What you are asked to do — All lines in the entries below that hold "VASP" make up the answer.
──────── Records for this task ────────
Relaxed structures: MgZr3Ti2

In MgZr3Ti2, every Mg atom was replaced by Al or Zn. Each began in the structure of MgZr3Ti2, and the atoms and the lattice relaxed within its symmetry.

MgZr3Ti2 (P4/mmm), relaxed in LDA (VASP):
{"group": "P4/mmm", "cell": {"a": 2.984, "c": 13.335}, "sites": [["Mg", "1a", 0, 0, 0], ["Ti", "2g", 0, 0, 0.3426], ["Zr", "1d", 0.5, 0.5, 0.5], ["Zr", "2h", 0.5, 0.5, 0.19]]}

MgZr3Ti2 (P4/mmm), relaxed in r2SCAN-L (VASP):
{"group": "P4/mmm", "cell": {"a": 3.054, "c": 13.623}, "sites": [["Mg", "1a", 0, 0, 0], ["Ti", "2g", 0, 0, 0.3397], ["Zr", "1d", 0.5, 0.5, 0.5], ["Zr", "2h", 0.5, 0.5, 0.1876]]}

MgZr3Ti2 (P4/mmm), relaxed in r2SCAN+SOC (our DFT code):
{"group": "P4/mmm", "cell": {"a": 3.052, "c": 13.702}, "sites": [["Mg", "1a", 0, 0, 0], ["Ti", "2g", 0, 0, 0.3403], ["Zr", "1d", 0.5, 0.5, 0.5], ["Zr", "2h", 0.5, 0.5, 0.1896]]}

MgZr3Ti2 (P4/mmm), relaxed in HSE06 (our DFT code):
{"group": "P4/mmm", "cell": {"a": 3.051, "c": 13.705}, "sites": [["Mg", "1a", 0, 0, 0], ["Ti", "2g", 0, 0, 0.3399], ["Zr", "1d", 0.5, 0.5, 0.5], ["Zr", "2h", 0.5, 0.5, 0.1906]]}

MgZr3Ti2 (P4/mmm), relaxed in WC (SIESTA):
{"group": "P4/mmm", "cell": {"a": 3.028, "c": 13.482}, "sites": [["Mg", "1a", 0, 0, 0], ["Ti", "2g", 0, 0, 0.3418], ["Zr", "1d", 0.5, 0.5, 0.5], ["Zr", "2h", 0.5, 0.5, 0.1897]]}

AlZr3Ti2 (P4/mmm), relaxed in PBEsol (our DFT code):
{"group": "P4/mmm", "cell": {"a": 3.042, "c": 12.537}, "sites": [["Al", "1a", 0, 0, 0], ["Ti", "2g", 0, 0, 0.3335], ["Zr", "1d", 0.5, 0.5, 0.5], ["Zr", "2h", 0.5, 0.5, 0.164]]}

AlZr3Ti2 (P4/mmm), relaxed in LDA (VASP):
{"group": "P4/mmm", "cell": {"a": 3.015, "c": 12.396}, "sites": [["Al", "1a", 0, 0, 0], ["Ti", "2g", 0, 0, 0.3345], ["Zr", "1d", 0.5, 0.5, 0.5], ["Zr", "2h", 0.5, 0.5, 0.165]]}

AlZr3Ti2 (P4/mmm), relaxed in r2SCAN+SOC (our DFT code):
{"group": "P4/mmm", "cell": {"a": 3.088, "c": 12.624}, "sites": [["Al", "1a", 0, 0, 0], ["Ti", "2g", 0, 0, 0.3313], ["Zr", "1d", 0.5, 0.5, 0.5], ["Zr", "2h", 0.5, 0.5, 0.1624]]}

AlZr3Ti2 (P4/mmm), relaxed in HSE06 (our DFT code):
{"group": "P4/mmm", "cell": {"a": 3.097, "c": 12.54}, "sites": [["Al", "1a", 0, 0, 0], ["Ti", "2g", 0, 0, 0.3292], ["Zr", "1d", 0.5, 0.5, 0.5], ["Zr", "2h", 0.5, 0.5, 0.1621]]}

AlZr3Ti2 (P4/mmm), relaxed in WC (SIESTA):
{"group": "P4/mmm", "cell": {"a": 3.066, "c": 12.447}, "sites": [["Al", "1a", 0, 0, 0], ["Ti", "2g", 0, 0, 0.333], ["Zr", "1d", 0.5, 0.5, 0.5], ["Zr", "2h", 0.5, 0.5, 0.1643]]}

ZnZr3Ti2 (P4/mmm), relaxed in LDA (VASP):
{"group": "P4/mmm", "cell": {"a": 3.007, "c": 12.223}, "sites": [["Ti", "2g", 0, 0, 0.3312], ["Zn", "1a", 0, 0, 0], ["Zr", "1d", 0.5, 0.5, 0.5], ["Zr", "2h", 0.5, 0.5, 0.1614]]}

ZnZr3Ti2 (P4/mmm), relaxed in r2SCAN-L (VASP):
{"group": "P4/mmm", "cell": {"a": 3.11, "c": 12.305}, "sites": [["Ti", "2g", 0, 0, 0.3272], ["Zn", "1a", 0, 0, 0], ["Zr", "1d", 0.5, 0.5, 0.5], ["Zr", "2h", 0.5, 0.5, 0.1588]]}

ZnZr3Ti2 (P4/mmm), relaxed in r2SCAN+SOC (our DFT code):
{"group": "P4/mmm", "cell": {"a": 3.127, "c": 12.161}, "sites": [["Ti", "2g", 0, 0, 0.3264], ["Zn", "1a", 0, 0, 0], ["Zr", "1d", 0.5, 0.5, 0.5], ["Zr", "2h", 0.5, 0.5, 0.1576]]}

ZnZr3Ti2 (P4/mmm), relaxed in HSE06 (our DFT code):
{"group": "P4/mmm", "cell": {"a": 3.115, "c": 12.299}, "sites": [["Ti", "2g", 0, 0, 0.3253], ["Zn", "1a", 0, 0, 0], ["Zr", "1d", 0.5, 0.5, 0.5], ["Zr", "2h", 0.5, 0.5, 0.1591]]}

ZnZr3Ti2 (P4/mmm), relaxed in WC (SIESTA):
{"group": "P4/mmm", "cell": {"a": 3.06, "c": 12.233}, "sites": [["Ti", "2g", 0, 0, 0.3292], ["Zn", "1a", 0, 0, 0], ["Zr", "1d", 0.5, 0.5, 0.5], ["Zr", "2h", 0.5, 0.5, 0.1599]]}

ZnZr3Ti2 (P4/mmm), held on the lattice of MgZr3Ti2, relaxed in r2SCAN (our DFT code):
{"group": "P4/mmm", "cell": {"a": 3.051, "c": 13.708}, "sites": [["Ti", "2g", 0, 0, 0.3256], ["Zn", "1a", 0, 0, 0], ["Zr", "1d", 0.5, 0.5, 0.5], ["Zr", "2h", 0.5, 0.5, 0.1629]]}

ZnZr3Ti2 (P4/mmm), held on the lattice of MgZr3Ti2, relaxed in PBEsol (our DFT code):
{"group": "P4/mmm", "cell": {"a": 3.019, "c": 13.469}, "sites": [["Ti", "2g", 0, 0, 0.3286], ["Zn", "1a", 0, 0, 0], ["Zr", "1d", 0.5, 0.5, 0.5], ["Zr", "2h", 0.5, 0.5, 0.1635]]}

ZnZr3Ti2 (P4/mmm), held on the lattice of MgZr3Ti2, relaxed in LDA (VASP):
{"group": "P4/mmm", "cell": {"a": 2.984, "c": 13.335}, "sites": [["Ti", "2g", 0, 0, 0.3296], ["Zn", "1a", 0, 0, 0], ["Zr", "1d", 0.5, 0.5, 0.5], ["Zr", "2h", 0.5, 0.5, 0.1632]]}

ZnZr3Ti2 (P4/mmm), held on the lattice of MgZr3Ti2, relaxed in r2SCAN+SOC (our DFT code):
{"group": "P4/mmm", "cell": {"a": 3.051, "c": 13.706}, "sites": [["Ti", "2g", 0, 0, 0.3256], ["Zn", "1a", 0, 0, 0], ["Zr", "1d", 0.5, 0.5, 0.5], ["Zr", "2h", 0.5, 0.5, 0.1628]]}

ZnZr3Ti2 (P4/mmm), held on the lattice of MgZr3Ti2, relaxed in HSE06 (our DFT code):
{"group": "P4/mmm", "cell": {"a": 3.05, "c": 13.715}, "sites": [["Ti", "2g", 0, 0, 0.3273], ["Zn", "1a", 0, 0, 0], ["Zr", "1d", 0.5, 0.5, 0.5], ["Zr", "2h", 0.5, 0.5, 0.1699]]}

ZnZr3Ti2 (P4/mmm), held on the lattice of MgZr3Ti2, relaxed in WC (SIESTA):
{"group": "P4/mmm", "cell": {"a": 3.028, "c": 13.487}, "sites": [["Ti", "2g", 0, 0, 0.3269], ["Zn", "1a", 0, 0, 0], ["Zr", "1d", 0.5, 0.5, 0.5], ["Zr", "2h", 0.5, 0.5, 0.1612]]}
────────
Reply —
MgZr3Ti2 (P4/mmm), relaxed in LDA (VASP):
MgZr3Ti2 (P4/mmm), relaxed in r2SCAN-L (VASP):
AlZr3Ti2 (P4/mmm), relaxed in LDA (VASP):
ZnZr3Ti2 (P4/mmm), relaxed in LDA (VASP):
ZnZr3Ti2 (P4/mmm), relaxed in r2SCAN-L (VASP):
ZnZr3Ti2 (P4/mmm), held on the lattice of MgZr3Ti2, relaxed in LDA (VASP):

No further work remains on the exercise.